Under its Facility for Euro-Mediterranean Investment and Partnership (FEMIP), the European Investment Bank (EIB), the EU's lending institution, is providing EUR 40 million to enable mostly private but also public sector industrial companies to invest in pollution abatement measures. Geographically, the focus is on the greater Cairo and Alexandria areas, where more than 80% of the country's industry is located, although industrial pollution abatement projects can be financed throughout Egypt.

The funds, for this Egyptian Pollution Abatement Project, are advanced in the form of a global loan to the National Bank of Egypt (NBE), the country's largest commercial bank, with strong market shares and branch network. The EIB funds will subsequently be on-lent in smaller portions by the NBE directly to corporates as well as Small and Medium-Sized Enterprises (SMEs), or though other commercial banks located in Egypt. The EIB global loan benefits from a EUR 10 million interest rate subsidy from the European Commission.
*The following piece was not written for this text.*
formula, space group, case, method, result
Al4P2AsSb, "Pmm2, orthorhombic", (010) plane strained biaxially by -3%, DFT (PBEsol), lowest optical phonon frequency at Γ (imaginary shown as negative) 64.41 1/cm
chromium titanium nitride CrTiN2, "P4/mmm, tetragonal", +2.4% [001] uniaxial strain, r2SCAN meta-GGA, magnetization M 0.6 μ_B/atom
HfAu intermetallic, "Pm-3m, cubic", -, DFT (PBEsol), Fermi-surface average of vF 3.767 10⁵ m/s
B2S2Te, "I41md, tetragonal", -3.6% [110] uniaxial strain, DFT (PBE), E_strain 9.213 meV per atom; applied uniaxial stress (σ > 0 for tension) -4.870 GPa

The agreement was signed at the EIB headquarters in Luxembourg on 21 November 2006.

The implementation of Egyptian Pollution Abatement Project is assured by the Egyptian Ministry of State for Environmental Affairs, and namely, through its Egyptian Environmental Affairs Agency (EEAA) over a 5-year period from 2007-2012.

The project implementation will be supported by technical assistance grants from the FEMIP Support Fund. A first team of FEMIP-funded short-term consultants already started working with EEAA in September 2006, in a specially set-up Project Management Unit (PMU), in order to appraise technically and environmentally, as well as monitor the projects proposed for finance under this global loan. Also the Government of Finland and the National Bank of Egypt itself will be providing technical assistance support.

This FEMIP operation is a follow-up from the EUR 15 million Egyptian Pollution Abatement Project loan signed in 1996. It underpins FEMIP's ongoing interest for environmental projects in Egypt, where strong demographic and industrial development growth rates dictate strong support for environmental improvements.

Estimated at a total cost of EUR 145 million, this second Egyptian Pollution Abatement Project is financed by EIB, along with the Agence Française de Développement, the Japan Bank for International Cooperation and the World Bank Group.

With EUR 8-10 billion funding by the end of 2006, FEMIP is a major step forward in financial and economic cooperation between the Union and the Mediterranean Partner Countries. Its top priority is to promote private sector development (especially SMEs and FDI) and support projects helping to establish a favourable climate for private investment (economic infrastructure, health and education schemes). FEMIP's ultimate goal is to help the Mediterranean Partner Countries meet the challenges of economic and social modernisation and enhance regional integration in the run-up to the creation of a Euro-Mediterranean free-trade area planned for 2010.

In addition to its loans and technical assistance grants, FEMIP encourages the development of the private sector by acquiring equity and quasi-equity stakes in private companies in order to help Mediterranean Partner Countries speed up their economic and social modernisation, in particular through increased regional integration. These FEMIP activities are financed from the European Community budget (EUR 200 million over the period 2001-2006) and by the FEMIP Trust Fund, which was set up in December 2004 (EUR 33.5 million).

The EIB has had operational links with Egypt since 1978 and has channelled financing of some EUR 3.8 billion to the country. This has been concentrated on support for infrastructure, environmental schemes and private sector businesses - encompassing both large corporates stemming from cooperation between local and European operators and SMEs financed in partnership with the Egyptian banking sector.